TASK DETAILS :: In the text on European austerity politics, what size of debt write-off for holders of Greek government bonds is being discussed?

PROVIDED TEXT ::
======

According to the media, German government circles are also discussing the "leveraging" of the euro rescue fund, i.e., multiplying its assets through various tricks of financial engineering. The banks would then have trillions available, while the standard of living of the population was driven down even more brutally. As in the US, the financial aristocracy would be swimming in cash while the rest of the population would be struggling to make ends meet.
A haircut for holders of Greek government bonds (the talk is of a 50 to 60 percent debt write-off), which the German government now advocates, would not relieve the situation facing the Greek population. On the contrary, it would be linked to additional demands for cuts and would technically amount to bankruptcy. The complete package being advocated by Merkel and Sarkozy also includes changes to the European treaties which would allow the EU to dictate fiscal policy to highly indebted member states.
There is overwhelming popular opposition to supporting the banks by using public funds. The Occupy Wall Street movement, which is rapidly spreading in the US, finds an echo in Europe. However, not one of the establishment parties or trade unions supports this opposition to finance capital. The official political debate revolves solely around the question of how the attacks against the working class can best be implemented and how resistance to such attacks can be most effectively suppressed.
In official politics, the terms “left” and “right” have lost any real significance. In Italy, “right-wing” Prime Minister Silvio Berlusconi faces calls for his resignation both from big business and sections of his own party, while the bourgeois “left” camp is prepared to implement the massive cuts programme Berlusconi lacks the power to carry out.
In France, the leading presidential candidate from the Socialist Party, François Hollande, tirelessly declares that he would balance the budget and reduce the national debt more effectively than the incumbent conservative, President Nicolas Sarkozy.
In Germany, the previous Social Democratic Party (SPD) chancellor has announced he favours a new round of welfare and labour “reforms” for Europe, modelled on those his government introduced under "Agenda 2010." All European states should implement reforms like those of “Agenda 2010,” Gerhard Schröder wrote in Financial Times Deutschland. Schröder's “Agenda 2010” created the basis for the massive growth of a low-wage sector in Germany, in which a large part of the younger generation now works.
The trade unions also play a key role in helping to enforce the dictates of the banks against working people and suppressing any opposition to them. They have not organised a single solidarity action with the Greek workers and stand behind the austerity measures of their respective governments.
Under these circumstances, the pseudo-left groups play an important role in organizations such as ATTAC and Democracy Now and in the periphery of Germany's Left Party and similar organizations. They cling to the reactionary trade unions and serve the ruling elite as advisors, showing how best to hide their right-wing politics behind “left” phrases.

======

DATA BELOW ::
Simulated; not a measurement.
{"formula": "KTlSe3", "space_group": "Cmc2_1", "property": "electric field gradients and quadrupole couplings", "method": {"name": "r²SCAN+rVV10", "program": "dft", "known_error": "In our tests on 74 crystals, 83 quadrupole couplings of various elements lay typically 10% from the measured ones, and within 25% four times in five, though small ones can be far off."}, "notes": ["The gradients are for atoms at rest. Vzz is the tensor's principal value of largest size. A coupling is the size of eQVzz/h, for the isotope's tabulated quadrupole moment Q (Stone, IAEA, INDC(NDS)-0833, 2021). A site's number counts its element's sites in the structure's order.", "Spin–orbit coupling is left out, which can move the gradients at and beside Tl. In our tests it moved some heavy elements' by next to nothing, and Bi's in Bi₂Se₃ by over half.", "We haven't compared a gradient at Tl with measurement, so the known error doesn't cover it.", "The remaining notes are on the crystal's structure and ground state.", "Without spin–orbit coupling, a narrow gap in r²SCAN+rVV10 of a compound of Sb, Te, Hg or Tl can be too wide as well as too narrow.", "With spin–orbit coupling a gap in r²SCAN+rVV10 is usually too narrow, so it needn't be nearer the real one than the gap without."], "structure": {"cell": {"a": 7.554, "b": 10.294, "c": 7.491}, "sites": [["K", "4a", 0, 0.0964, 0], ["Tl", "4a", 0, 0.4228, 0.1972], ["Se", "4a", 0, 0.217, 0.5644], ["Se", "8b", 0.2438, 0.1598, 0.3741]], "relaxed_in": "r²SCAN+rVV10", "starting_structure": "a calculated one, made by putting other elements into a structure from the Materials Project or the Crystallography Open Database and relaxing it with the learned potential PET-OMat"}, "values": {"sites": {"K": {"Vzz_1e21_V_per_m2": -0.77, "asymmetry": 0.02, "Vzz_axis": "towards a neighbouring Se", "isotope": "39K", "quadrupole_coupling_size_MHz": 1.13, "highest_NQR_line_MHz": 0.564}, "Tl": {"Vzz_1e21_V_per_m2": 13.1, "asymmetry": 0.65}, "Se1": {"Vzz_1e21_V_per_m2": -59.6, "asymmetry": 0.28}, "Se2": {"Vzz_1e21_V_per_m2": 54.4, "asymmetry": 0.18}}}, "ground_state": {"method": "r²SCAN+rVV10", "program": "dft", "energy_above_hull_meV_per_atom": 22, "magnetic_order": "none"}, "notes_on_the_results": {"notes": ["Among the atoms of K, Vzz lies along 2 different directions."]}, "run_times": {"this_property": ["r²SCAN+rVV10 single point with electric field gradients (10 atoms, 128 k-points): 44 s on 4 vCPUs (Intel Xeon)."]}}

======

YOUR SOLUTION :: A write-off of 50 to 60 percent.